WHAT THE EXERCISE ASKS:
List the four provisions that have a check box in the Form 8-K cover page, giving for each the type of communication or material and the rule it is pursuant to.

UNITED STATES

SECURITIES AND EXCHANGE COMMISSION

Washington, D.C. 20549

 

 

FORM 8-K

CURRENT REPORT

Pursuant to Section 13 OR 15(d) of The Securities Exchange Act of 1934

Date of Report (Date of earliest event reported)

January 7, 2020

   

ACQUIRED SALES CORP.

(Exact name of registrant as specified in its charter)

 

Nevada

 

87-0479286

(State or other jurisdiction of incorporation or organization)

 

(I.R.S. Employer Identification No.)

 

 

 

31 N. Suffolk Lane, Lake Forest, Illinois

 

60045

(Address of principal executive offices)

 

(Zip Code)

 

847-915-2446

(Registrant’s telephone number, including area code)

 

Check the appropriate box below if the Form 8-K filing is intended to simultaneously satisfy the filing obligation of the registrant under any of the following provisions (see General Instruction A.2. below):

[ ] Written communications pursuant to Rule 425 under the Securities Act (17 CFR 230.425)

[ ] Soliciting material pursuant to Rule 14a-12 under the Exchange Act (17 CFR 240.14a-12)

[ ] Pre-commencement communications pursuant to Rule 14d-2(b) under the Exchange Act (17 CFR 240.14d-2(b))

[ ] Pre-commencement communications pursuant to Rule 13e-4(c) under the Exchange Act (17 CFR 240.13e-4(c))

STUDY MATERIAL:
A slab (Dy6Hf24Mg2O107Si24), relaxed in r2SCAN:
163
Lattice="10.5 0 0 0 10.5 0 0 0 29" pbc="T T F"
O 9.456 5.36 5.313
O 6.75 5.894 5.334
O 4.896 7.964 5.309
O 4.37 0.25 5.609
O 0.571 7.324 5.609
O 1.628 4.806 5.695
O 2.514 9.02 5.71
O 4.18 5.397 5.767
Si 5.356 6.507 5.928
Si 0.357 5.767 6.048
Si 4.083 9.208 6.033
O 6.089 2.103 6.076
O 3.513 2.834 6.054
Si 8.049 5.33 6.14
O 0.042 10.028 6.063
Si 1.043 8.726 6.27
Si 4.574 1.642 6.427
Si 3.06 4.377 6.368
O 7.927 3.803 6.648
O 8.487 1.21 6.845
Si 7.349 2.369 7.056
Si 9.803 0.37 7.267
O 8.207 6.273 7.46
O 5.62 6.753 7.51
O 4.476 9.098 7.614
O 0.142 5.611 7.669
O 1.114 8.47 7.862
O 4.504 1.344 8.032
O 0.369 1.413 7.972
O 2.906 4.525 7.991
Si 4.758 7.742 8.448
O 9.441 9.755 8.396
O 6.78 2.412 8.592
Si 9.351 6.058 8.574
O 3.315 7.041 8.614
Si 0.017 8.71 9.02
Si 3.015 5.579 9.21
Si 5.476 1.71 9.279
O 9.618 7.43 9.325
Si 0.457 1.702 9.585
O 0.885 3.241 9.65
O 9.416 4.982 9.823
O 5.504 8.172 9.812
O 5.792 0.319 10.041
O 1.623 5.66 10.056
O 4.259 5.257 10.167
O 1.699 0.954 10.301
Si 0.454 4.597 10.322
O 9.576 1.418 10.389
O 4.844 2.726 10.352
O 0.793 9.064 10.38
O 3.461 9.571 10.499
Si 5.076 9.505 10.648
Si 1.992 10.004 10.931
Si 5.029 4.183 11.103
O 6.588 4.459 11.38
O 8.428 9.887 11.719
Si 8.908 0.962 11.839
O 0.22 4.426 11.927
O 8.615 7.125 11.903
O 5.43 9.404 12.199
Dy 8.395 5.083 12.319
O 7.832 2.002 12.357
O 4.392 4.094 12.577
Si 8.562 8.532 12.624
O 1.875 9.936 12.562
O 10.205 0.881 12.864
Si 0.899 4.884 13.376
O 1.885 6.15 13.375
O 10.064 8.729 13.396
Si 0.493 10.115 13.435
Dy 6.187 2.947 13.582
Si 5.709 8.614 13.594
O 7.323 8.426 13.688
O 4.925 7.261 13.759
O 10.072 5.453 14.114
O 1.589 3.676 14.171
O 7.5 4.508 14.279
Dy 3.848 5.515 14.334
Mg 0.714 7.263 14.658
O 5.216 9.698 14.773
O 0.956 10.11 14.971
O 4.681 3.663 15.06
O 8.291 10.422 15.061
O 6.372 1.972 15.646
Dy 3.1 9.841 15.636
O 2.385 7.802 15.823
Dy 8.852 5.116 15.928
Hf 6.697 0.076 16.027
O 9.817 7.38 16.051
O 2.626 1.71 16.231
Hf 1.614 3.463 16.178
Dy 9.682 9.49 16.323
O 10.106 3.164 16.358
O 2.78 5.098 16.362
Hf 5.702 3.652 16.718
O 5.611 5.676 16.672
O 6.88 8.915 17.305
O 0.557 5.477 17.535
O 4.123 10.385 17.52
O 0.352 0.525 17.628
O 7.94 0.705 17.642
O 7.682 3.604 17.568
Hf 2.479 6.726 17.611
O 8.081 6.219 17.79
Hf 9.409 2.041 17.92
Hf 6.173 7.035 18.017
Hf 3.183 1.646 18.145
Mg 9.903 7.059 18.091
O 4.623 2.903 18.154
O 4.163 7.706 18.219
O 1.659 3.004 18.338
O 1.272 8.224 18.361
O 9.335 8.841 18.644
Hf 7.648 9.858 19.217
Hf 0.805 4.565 19.317
Hf 7.969 4.774 19.256
Hf 0.578 9.863 19.251
O 9.55 3.344 19.383
Hf 4.519 9.453 19.351
O 2.551 0.296 19.649
O 6.232 5.726 19.611
O 2.335 5.831 19.575
O 5.89 0.442 19.669
O 6.21 8.412 19.663
O 9.425 0.611 19.776
O 9.636 5.887 19.777
O 0.762 4.588 21.381
O 4.269 4.589 21.383
O 7.763 4.585 21.385
O 0.762 9.838 21.381
O 4.272 9.838 21.382
O 7.763 9.836 21.385
O 0.762 1.861 21.574
O 4.264 1.863 21.576
O 7.761 1.861 21.581
O 0.764 7.113 21.573
O 4.266 7.113 21.577
O 7.765 7.112 21.579
Hf 2.514 0.749 21.865
Hf 6.013 0.746 21.87
Hf 9.512 0.746 21.868
Hf 2.515 5.999 21.865
Hf 6.015 5.996 21.869
Hf 9.513 5.997 21.867
Hf 0.763 3.333 22.963
Hf 4.264 3.332 22.965
Hf 7.763 3.332 22.968
Hf 0.766 8.583 22.963
Hf 4.268 8.583 22.966
Hf 7.766 8.582 22.968
O 2.513 4.625 23.335
O 6.013 4.623 23.342
O 9.512 4.625 23.339
O 2.515 9.875 23.334
O 6.014 9.873 23.344
O 9.514 9.874 23.34
O 2.512 2.185 23.389
O 6.011 2.182 23.395
O 9.514 2.184 23.392
O 2.515 7.435 23.39
O 6.016 7.431 23.394
O 9.517 7.434 23.391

ANSWER TO THE PROBLEM:
- Written communications: Rule 425 under the Securities Act (17 CFR 230.425)
- Soliciting material: Rule 14a-12 under the Exchange Act (17 CFR 240.14a-12)
- Pre-commencement communications: Rule 14d-2(b) under the Exchange Act (17 CFR 240.14d-2(b))
- Pre-commencement communications: Rule 13e-4(c) under the Exchange Act (17 CFR 240.13e-4(c))